§ **Extract to read**
::::

Issue: Saturday, July 15, 1995 - page 5

Week 4 examines America's schools, industries
By Chad Fasca
Staff Writer
World
Competitiveness
of U.S.
Education
and
Industry
Week
4


July 16 - July 22

The smell of wet mittens on the radiator and rubber cement mixed with color construction paper have faded from all memory of education in America—it's now concealed and corrupted under a stench with no known origin and no foreseen end.
   In much the same way, the American consciousness fears its inventiveness and industry could have run out of gas or could have been overtaken by a more speedy and streamlined foreign contingent. If the topic of Week Four, "World Competitiveness: U.S. Education and Industry," could be reduced to the cry of a children's fable, the question is not whether the "sky is falling," but whether the sky already collapsed. In a week of lectures and porch discussions, Chautauquans face this task: the attempt to assess the ceiling of American enterprise and ideals.
   Maybe the sky isn't falling. Maybe the pleas and hysterics form a healthy, archetypal questioning that resurfaces every half century.
   According to renown anthropologist Margaret Mead in a lecture at Harvard University on March 15, 1950, the conflict is natural.    "If we turn from images to look formally at the history of American education, of its theory and its practice, the conflict between the school oriented toward the past (private/parochial) and the school oriented toward the future (city/public), with the seldom obtainable dream of a (rural) school which would hold the world steady, will be found to be a prevailing theme," Mead said. "This theme is expressed in many forms: in the struggle between classics and modern languages; in the struggle between 'at least one foreign language' and none at all."
   Her observations still resonate today.
   The dream according to Mead is the red brick schoolhouse set out in the country with a one-room class taught by a young female teacher. She pointed out that though this "dream" school was getting harder to find in America, it was deeply rooted in the lore of this country and the American dream. The remarkable part of Mead's analysis is that the threefold picture of American education continues to exist, except the red brick schoolhouse has been replaced with a "Leave it to Beaver" vision of the ordered "good upbringing."
   The sky may not be falling on industry, either. Possibly, the global village has been poorly defined as a problem for U.S. industry.

::::

§ **Work to be completed**
According to the newspaper article about Week Four, at which university did Margaret Mead give her lecture on March 15, 1950?

§ **Supplied material**
::::

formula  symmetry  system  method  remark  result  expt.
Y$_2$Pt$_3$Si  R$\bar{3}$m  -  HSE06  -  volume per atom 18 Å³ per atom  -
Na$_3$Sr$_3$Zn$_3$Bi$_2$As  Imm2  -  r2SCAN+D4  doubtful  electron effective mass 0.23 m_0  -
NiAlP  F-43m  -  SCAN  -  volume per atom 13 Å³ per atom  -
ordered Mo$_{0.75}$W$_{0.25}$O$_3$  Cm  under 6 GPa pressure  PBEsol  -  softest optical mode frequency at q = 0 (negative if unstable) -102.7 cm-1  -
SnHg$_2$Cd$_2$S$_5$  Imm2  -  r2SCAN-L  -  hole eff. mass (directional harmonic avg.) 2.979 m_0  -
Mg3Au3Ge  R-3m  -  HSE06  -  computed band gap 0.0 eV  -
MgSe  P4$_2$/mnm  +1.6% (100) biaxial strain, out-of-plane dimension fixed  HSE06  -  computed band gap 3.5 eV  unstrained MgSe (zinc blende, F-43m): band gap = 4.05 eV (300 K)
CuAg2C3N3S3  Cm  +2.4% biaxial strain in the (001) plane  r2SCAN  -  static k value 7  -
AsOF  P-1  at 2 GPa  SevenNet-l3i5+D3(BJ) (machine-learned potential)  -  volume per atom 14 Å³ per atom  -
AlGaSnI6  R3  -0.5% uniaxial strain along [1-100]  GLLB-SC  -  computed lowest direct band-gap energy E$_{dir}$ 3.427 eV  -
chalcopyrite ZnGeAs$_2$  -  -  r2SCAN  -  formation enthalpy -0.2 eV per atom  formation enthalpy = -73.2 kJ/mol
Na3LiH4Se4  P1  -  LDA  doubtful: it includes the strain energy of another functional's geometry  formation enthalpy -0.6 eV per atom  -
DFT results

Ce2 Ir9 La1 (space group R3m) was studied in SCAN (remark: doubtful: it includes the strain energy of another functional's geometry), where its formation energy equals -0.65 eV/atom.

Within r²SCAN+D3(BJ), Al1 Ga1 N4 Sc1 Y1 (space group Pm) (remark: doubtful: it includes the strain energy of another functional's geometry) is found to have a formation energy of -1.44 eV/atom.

::::

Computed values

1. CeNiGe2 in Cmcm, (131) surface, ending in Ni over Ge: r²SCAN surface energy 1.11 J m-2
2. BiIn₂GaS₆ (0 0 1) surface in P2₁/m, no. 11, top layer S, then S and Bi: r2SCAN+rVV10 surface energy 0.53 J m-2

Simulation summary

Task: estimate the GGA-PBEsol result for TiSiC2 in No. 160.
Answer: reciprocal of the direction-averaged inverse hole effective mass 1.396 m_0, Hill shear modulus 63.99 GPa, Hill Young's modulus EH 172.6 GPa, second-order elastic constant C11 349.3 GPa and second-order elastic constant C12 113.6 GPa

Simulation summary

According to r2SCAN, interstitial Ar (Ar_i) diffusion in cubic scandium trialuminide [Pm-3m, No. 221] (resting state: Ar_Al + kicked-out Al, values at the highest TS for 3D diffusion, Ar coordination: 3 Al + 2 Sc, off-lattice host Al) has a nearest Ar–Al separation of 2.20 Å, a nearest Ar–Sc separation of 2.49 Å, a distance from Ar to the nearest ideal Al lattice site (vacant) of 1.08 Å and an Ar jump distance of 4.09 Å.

::::

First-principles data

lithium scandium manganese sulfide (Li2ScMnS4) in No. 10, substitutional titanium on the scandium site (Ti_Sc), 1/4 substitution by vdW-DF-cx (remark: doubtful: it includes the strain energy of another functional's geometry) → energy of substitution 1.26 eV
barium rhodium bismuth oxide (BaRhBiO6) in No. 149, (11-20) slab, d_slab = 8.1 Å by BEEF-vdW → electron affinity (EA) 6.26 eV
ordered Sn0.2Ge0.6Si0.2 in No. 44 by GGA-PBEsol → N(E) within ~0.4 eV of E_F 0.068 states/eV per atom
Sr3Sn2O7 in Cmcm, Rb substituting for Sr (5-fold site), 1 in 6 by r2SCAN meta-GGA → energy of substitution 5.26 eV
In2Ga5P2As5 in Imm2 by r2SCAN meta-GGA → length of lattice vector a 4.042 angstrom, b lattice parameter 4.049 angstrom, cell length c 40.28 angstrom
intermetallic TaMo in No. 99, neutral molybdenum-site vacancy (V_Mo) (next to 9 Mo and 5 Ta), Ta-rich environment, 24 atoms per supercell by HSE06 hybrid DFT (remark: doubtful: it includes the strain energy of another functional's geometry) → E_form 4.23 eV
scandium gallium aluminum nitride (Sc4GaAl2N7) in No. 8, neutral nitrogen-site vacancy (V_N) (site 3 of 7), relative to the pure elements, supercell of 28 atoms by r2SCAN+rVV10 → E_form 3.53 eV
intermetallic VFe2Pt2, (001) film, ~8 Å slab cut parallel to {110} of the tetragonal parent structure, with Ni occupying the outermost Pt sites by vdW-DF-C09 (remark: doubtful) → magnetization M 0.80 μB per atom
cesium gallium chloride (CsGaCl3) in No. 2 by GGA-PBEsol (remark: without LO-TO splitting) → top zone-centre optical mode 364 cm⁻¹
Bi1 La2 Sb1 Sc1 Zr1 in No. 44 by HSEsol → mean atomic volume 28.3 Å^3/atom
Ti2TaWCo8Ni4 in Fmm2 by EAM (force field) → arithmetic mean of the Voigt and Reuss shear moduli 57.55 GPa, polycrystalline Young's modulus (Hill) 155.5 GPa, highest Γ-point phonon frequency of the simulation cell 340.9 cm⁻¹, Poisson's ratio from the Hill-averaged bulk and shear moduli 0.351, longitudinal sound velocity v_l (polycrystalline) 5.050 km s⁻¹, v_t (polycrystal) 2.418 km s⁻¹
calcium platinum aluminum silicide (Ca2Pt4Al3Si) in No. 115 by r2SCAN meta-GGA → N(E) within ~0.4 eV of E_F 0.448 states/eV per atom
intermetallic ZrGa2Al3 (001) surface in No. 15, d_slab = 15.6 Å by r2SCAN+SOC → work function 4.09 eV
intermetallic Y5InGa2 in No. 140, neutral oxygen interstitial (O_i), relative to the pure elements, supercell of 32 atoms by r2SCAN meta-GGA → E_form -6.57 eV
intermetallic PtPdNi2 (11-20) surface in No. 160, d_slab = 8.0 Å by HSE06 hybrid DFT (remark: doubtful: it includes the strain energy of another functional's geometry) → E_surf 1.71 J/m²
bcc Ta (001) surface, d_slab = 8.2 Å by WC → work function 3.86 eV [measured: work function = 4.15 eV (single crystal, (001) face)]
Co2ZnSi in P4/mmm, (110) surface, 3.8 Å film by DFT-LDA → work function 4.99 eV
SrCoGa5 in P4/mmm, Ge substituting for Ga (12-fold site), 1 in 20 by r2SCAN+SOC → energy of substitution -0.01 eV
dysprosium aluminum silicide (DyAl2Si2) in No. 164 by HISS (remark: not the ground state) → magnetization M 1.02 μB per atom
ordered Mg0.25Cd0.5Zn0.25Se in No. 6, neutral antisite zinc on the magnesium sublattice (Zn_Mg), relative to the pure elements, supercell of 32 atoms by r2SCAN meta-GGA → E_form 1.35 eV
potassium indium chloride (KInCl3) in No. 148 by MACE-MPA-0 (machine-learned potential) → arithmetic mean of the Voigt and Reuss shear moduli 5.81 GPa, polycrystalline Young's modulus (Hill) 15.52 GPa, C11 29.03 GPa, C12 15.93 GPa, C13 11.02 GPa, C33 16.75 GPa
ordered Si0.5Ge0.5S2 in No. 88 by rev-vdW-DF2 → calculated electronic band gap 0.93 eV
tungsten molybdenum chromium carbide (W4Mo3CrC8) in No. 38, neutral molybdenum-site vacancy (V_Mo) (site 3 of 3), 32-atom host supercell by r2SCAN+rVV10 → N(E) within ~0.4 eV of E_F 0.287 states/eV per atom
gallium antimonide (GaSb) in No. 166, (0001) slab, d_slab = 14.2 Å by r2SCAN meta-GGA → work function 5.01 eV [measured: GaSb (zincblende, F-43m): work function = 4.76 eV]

::::

§ **Exercise solution**
Harvard University